» TRY IT
List every advanced technique that the passage on business intelligence below names as one many organizations now employ to delve deeper into their data.

» QUOTED PASSAGE
----

In the past, the world of business intelligence was relatively uncomplicated. Organizations primarily focused on extracting structured, well-organized data from their enterprise systems and conducted data analytics, reporting, and querying on this data. However, modern organizations are grappling with a completely transformed landscape. They are now dealing with an array of new data types drawn from various industries, including data from smart sensors, IoT devices, customer mobile phones, and more. Furthermore, thanks to APIs and other technological advancements, organizations increasingly incorporate third-party data into their analytics, querying, and reporting processes. This type of data often requires substantial preparation to make it valuable and reliable.
Moreover, the advent of new technologies has expanded and streamlined these processes. Many organizations now employ advanced techniques such as predictive analytics, machine learning, and artificial intelligence to delve deeper into their data and gain more precise insights. These workloads not only demand the use of a columnar store database, which reorganizes the data in preparation, but they also demand reorganizing the data in multiple ways into “data marts” that address different types of analysis.

----

» DATASET EXCERPT
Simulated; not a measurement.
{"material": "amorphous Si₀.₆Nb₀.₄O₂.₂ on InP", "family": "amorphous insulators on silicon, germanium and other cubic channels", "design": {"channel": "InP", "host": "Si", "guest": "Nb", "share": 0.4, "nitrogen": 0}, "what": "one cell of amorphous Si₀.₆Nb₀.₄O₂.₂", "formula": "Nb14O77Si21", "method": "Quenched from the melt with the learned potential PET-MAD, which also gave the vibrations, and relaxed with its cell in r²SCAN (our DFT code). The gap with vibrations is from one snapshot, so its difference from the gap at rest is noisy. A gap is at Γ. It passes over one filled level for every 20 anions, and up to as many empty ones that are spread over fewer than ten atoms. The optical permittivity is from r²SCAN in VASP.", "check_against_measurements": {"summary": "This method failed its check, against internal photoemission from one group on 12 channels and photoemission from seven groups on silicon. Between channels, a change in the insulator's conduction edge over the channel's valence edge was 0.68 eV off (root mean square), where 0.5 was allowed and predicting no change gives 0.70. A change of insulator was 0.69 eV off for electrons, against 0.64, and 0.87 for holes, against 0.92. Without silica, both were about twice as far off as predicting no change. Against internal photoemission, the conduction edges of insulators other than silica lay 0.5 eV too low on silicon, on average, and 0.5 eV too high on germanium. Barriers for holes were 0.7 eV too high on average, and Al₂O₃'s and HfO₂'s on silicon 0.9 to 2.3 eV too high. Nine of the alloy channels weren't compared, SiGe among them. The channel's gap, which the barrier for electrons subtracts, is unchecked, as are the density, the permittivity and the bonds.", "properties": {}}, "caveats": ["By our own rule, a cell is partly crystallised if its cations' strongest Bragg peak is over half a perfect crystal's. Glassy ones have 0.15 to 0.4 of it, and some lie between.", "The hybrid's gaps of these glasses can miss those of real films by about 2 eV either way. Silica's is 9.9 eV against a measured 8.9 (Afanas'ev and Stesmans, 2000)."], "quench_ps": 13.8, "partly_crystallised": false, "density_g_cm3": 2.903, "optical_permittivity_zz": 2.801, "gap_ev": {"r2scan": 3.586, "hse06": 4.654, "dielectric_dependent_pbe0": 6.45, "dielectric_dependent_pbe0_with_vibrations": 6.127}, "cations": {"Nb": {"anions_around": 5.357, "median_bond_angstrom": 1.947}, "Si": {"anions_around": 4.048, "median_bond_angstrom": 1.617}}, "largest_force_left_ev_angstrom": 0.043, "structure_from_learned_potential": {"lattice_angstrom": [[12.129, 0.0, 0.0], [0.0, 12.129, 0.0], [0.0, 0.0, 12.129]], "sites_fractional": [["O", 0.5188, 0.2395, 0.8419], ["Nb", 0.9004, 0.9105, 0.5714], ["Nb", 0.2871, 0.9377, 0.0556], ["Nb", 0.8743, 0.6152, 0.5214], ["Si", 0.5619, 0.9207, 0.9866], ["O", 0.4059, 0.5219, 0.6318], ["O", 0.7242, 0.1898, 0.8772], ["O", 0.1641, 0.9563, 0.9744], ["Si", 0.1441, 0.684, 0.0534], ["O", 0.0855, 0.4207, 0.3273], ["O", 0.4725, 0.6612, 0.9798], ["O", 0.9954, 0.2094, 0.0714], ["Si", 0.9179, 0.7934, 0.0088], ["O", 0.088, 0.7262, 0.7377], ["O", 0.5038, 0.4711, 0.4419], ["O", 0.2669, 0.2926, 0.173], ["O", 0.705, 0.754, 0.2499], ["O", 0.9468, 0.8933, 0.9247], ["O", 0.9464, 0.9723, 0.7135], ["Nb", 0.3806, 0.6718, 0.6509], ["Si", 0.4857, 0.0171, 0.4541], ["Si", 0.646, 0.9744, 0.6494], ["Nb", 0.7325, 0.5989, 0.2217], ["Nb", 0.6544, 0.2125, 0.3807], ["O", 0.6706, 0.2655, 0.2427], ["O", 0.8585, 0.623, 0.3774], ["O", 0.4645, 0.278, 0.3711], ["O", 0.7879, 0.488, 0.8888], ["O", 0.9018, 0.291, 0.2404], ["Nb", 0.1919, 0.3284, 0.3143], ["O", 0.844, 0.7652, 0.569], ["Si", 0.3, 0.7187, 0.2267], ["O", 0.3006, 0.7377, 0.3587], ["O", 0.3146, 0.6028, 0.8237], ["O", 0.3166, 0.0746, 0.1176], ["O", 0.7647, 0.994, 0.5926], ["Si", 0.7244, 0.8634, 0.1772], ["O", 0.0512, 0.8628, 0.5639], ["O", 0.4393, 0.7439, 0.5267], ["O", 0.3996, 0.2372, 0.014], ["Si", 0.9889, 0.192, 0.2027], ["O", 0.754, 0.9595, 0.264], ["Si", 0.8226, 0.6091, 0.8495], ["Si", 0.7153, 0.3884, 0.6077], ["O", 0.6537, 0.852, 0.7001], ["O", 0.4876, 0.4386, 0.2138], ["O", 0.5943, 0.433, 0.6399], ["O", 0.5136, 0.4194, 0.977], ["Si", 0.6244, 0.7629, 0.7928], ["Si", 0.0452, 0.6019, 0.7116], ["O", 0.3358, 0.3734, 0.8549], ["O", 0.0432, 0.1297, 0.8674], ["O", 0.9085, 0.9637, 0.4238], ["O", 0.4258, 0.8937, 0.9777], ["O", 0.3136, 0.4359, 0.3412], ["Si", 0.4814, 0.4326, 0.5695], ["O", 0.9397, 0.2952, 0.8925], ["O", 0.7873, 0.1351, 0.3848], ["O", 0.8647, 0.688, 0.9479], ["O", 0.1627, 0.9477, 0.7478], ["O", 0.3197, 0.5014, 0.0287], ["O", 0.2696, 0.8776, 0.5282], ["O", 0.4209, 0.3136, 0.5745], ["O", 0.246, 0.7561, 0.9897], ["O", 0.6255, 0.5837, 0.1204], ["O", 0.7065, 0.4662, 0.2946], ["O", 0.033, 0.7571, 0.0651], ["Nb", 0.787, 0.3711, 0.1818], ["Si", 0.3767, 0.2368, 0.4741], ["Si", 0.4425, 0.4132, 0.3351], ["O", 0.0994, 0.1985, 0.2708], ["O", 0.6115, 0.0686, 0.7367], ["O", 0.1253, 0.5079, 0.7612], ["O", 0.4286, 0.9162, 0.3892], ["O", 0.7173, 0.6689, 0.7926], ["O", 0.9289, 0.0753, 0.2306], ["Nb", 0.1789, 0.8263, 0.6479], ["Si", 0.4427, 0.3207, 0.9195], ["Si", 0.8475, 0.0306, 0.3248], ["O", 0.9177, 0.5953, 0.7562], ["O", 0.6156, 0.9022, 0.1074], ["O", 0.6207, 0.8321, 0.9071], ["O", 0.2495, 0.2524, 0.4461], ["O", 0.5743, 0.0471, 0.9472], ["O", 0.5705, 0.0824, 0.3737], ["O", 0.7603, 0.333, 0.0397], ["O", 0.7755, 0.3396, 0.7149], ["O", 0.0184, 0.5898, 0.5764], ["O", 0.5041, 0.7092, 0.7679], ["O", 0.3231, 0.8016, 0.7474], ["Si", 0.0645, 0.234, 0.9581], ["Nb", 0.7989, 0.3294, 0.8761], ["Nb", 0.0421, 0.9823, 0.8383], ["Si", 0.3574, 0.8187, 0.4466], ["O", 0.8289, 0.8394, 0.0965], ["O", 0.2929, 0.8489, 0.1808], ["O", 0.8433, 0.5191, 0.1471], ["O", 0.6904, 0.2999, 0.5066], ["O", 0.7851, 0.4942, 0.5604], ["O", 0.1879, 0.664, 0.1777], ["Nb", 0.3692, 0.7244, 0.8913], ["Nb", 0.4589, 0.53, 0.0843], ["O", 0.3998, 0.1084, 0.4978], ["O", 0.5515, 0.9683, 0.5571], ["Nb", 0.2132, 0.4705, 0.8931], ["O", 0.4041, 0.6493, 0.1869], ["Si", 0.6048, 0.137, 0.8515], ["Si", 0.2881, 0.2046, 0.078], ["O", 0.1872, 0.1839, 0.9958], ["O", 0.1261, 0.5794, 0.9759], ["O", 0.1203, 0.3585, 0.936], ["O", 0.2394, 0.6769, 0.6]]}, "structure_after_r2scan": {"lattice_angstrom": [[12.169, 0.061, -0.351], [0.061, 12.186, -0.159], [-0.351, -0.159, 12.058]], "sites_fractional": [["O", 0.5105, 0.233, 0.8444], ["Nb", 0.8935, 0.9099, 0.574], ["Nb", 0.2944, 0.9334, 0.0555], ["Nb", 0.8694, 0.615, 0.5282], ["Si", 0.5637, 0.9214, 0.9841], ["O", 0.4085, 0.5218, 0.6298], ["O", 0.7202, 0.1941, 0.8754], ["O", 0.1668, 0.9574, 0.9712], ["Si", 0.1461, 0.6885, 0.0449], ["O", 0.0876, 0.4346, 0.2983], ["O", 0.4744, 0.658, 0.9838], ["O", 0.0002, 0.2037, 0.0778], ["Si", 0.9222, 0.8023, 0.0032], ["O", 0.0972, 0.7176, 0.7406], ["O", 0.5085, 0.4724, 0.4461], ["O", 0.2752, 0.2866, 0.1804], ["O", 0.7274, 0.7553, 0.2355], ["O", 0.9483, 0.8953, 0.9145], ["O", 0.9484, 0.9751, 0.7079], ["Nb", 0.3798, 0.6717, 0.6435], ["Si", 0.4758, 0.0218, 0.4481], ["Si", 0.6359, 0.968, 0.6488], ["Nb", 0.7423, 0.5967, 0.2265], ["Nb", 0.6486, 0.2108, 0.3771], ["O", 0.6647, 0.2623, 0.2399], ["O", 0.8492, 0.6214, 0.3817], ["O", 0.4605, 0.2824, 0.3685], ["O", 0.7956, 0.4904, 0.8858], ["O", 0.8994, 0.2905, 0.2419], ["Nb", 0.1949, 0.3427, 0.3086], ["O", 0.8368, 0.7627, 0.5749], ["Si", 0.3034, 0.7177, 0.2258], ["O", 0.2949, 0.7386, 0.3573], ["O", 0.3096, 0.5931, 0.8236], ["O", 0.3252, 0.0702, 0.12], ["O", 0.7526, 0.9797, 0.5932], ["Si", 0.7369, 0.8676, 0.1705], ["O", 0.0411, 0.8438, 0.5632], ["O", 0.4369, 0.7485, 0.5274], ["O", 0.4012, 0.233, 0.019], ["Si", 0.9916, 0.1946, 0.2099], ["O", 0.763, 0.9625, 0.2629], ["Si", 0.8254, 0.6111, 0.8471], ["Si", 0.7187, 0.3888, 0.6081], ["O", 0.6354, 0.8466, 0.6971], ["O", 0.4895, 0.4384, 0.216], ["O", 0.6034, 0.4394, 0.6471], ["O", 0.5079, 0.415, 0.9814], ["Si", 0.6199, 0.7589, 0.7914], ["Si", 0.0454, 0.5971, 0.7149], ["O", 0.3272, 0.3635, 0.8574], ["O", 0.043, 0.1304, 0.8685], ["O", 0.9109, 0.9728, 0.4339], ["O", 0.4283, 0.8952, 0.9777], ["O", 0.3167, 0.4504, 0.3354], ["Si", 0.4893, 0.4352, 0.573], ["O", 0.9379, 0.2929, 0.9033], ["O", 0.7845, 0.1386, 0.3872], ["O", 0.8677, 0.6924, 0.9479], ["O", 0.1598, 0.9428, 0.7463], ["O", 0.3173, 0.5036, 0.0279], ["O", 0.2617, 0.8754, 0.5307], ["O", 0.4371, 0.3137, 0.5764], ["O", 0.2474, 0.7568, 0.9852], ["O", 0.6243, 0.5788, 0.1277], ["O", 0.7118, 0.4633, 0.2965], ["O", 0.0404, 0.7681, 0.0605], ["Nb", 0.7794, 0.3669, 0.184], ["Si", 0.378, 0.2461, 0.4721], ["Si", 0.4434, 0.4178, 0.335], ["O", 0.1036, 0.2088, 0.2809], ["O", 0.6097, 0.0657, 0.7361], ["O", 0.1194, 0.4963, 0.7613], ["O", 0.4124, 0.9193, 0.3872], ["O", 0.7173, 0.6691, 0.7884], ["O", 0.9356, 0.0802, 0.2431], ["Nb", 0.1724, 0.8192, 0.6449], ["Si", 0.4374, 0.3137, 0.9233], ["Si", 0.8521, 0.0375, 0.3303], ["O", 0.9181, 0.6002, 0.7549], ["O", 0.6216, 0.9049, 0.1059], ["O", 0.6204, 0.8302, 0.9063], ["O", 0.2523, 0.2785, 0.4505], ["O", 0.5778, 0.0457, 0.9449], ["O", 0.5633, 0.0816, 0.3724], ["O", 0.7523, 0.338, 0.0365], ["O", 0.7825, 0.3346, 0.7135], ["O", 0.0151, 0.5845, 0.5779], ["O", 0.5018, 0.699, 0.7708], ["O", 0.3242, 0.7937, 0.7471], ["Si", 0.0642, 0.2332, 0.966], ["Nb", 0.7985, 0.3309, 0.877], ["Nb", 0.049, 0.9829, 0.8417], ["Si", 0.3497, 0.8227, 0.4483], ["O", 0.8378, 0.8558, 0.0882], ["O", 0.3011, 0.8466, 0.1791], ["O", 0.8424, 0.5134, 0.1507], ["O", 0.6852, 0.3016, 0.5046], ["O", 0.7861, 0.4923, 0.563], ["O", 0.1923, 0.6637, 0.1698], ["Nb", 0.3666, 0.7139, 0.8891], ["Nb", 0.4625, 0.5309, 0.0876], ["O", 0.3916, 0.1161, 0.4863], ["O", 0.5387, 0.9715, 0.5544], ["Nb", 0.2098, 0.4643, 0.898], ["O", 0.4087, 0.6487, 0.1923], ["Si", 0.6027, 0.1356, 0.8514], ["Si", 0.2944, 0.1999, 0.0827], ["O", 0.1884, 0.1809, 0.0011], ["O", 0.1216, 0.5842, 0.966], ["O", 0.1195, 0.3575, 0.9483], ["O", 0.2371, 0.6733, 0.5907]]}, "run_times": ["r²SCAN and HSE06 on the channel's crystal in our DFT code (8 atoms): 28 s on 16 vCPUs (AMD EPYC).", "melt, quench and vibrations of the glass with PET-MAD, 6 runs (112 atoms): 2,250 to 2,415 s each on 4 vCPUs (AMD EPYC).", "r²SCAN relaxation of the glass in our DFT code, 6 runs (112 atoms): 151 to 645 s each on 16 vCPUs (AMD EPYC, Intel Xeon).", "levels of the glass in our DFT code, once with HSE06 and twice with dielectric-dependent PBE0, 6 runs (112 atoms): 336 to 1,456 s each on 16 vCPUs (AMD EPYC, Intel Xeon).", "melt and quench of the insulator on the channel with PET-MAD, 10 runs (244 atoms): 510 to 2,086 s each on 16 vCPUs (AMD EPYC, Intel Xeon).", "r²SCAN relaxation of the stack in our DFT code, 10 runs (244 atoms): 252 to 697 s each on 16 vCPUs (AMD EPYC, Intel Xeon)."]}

----

» REPLY
- Predictive analytics
- Machine learning
- Artificial intelligence